[Python-3000] Conservative Defaults (was: Re: Support for PEP 3131)

Mon Jun 4 16:05:13 CEST 2007

On 6/3/07, BJörn Lindqvist <bjourne at gmail.com> wrote:

[Most deleted, Stephen Turnbull already answered better than I knew,
let alone could write]

> > The same one-step-at-a-time reasoning applies to unicode identifers.
> > Allowing IDs in your native language (or others that you explicitly
> > approve) is probably a good step.  Allowing IDs in *any* language by
> > default is probably going too far.

> If you set different native languages won't you get the exact same
> problems that codepages caused and that unicode was invented to solve?

Not at all; if anything, it is the opposite.

(1)  Those different code pages were mainly used for text, not
programming logic.  No one has suggested (re-)limiting comments or
even (continuing to limit) strings.

(2)  The biggest problem that I saw in practice was partial overlap;
people would assume WYSIWYG, and the different code pages were close
enough (mostly overlapping in ASCII) that they didn't usually need to
use the same code page -- but then when the differences did bite, they
were harder to notice.

If you happen to use both Sanskrit and Ethiopic, you can set your own
computer to accept both.  The only catch is that you probably can't
share the Sanskrit with the Coptic community (or vice versa), unless
at least one of the following is true:

    (2a)  The code itself (not comments or strings) is in ASCII, so
both can read it.  Note that this is already the recommened policy for
shared code.

or (2b)  The people you are sharing with trust you enough to add your
script as an acceptable alternate.  (Again, preferably a simple
one-time step -- but an explicit decision.)

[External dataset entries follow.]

Calculated properties

r2SCAN+SOC gives a neutral Ga vacancy in Ti2GaC [R-3m] (64-atom cell, from the pure elements) a ΔEf of 2.16 eV.

DFT (r2SCAN) gives H_i⁰ in SrPb2SnTe4 [P4/mmm] (simulation box of 32 atoms) a largest host-atom relaxation distance of 0.350 Å.

DFT (r2SCAN) gives the MgCu5(10-10) surface [R32] (thickness t = 7.8 Å) a surface energy γ of 1.52 J m⁻².

DFT (r2SCAN) predicts that the Zr2TaGe2(101) surface [P4/mbm] (thickness t = 9.9 Å) has a WF of 3.78 eV.

DFT-PBEsol predicts that the (110) surface of ScNbRuRh [F-43m] (13.4 Å film) (remark: doubtful) has a density of states within about 0.2 eV of the Fermi energy of 0.769 states/eV per atom.

DFT (r2SCAN) predicts that Ga2SiO5 [Cmcm] (remark: doubtful: two programs disagree under PBEsol) has a hole effective mass mh* harmonically averaged over directions of 1.501 m_0.

DFT (r2SCAN) predicts that BeCd3Se4 [P-43m] has a bulk modulus B0 of 58 GPa.

DFT-PBEsol predicts that Au3Ag3Al2 [P-62m] has a unit-cell parameter a of 7.223 Å, a c lattice constant of 2.919 Å, a density of 12.19 g/cm3, a mean NN distance of 2.719 Å and a smallest interatomic separation of 2.651 Å.

HSE06+D3 gives a sheet of InSe3 [P1] (1 layer) a mean NN distance of 2.439 Å, a thickness t measured between outermost atomic centres of 4.604 Å, a unit-cell parameter a of 4.126 Å and a b lattice parameter of 8.998 Å.

r2SCAN+rVV10 predicts that a neutral Al vacancy (site 2 of 2) in InGa5Al2N8 [P-42m] (32-atom cell) has a cell spin magnetic moment of 3 μB and a maximum spin magnetic moment on a single atom of 0.573 μB.

OFR2 gives IrGaAl4 [I4_1/amd] a density of states within about 0.4 eV of the Fermi energy of 0.333 states/eV per atom.

r2SCAN+rVV10 predicts that the CoPtNi2Si5(11-20) surface [P3m1] (thickness t = 5.6 Å) has a WF of 4.84 eV.

PBEsol+U gives a neutral F vacancy in Rb2MgMnF6 [Fm-3m] (40-atom cell) a computed maximum gap around the Fermi energy of 3.090 eV and a computed HOMO-LUMO energy gap ΔEHL of 0.576 eV.

DFT (r2SCAN) predicts that Cd_Mg in CaMgIn [I4/mmm] (substituted fraction x = 1/10) has a density of states within about 0.4 eV of the Fermi energy of 0.561 states/eV per atom.

DFT-PBEsol gives In_Bi⁰ in In2SbBi [I-42d] (32-atom supercell, referenced to the pure elements) (remark: doubtful) a ΔEf of 0.64 eV.

hybrid DFT (HSE06) gives Bi_Ni in Cs2Ni3S4 [P6_3/mmc] (substituted fraction x = 1/12) (remark: doubtful: the run may have ended in a false, metastable or unconverged electronic or spin state) a computed maximum gap around the Fermi energy of 0.906 eV, a cell spin magnetic moment of 0.000 μB and a maximum spin magnetic moment on a single atom of 0.000 μB.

or (2c)  The people you are sharing with have already decided to
accept Sanskrit (or Coptic) because other people they trusted were
using it, and said it was safe.

The existence of 2b and 2c rely on the "consenting adults" policy, but
they encourage "informed consent".  I wouldn't be surprised to
discover that Latin-1, Sanskrit, Coptic, and the Japanese characters
were all OK with me.

That still wouldn't mean I want to allow Cyrillic (which carries more
confusable risk).

I already know I don't want to auto-allow the FF10-FF19 (fullwidth
ASCII numbers[1]), simply because I don't see any good
(non-presentational) reason to use them in place of the normal ASCII
numbers -- so the more likely result of using them is confusion.

Adding one script (or character range) at a time lets me add things
that I (or people I trust) think are reasonable.  Turning unicode on
or off with a single blunt switch does not.

-jJ

[1]  Yes, the fullwidth ASCII variants are allowed as ID characters
according to both the unicode ID_* and XID_ properties, which means
they are allowed by the current draft.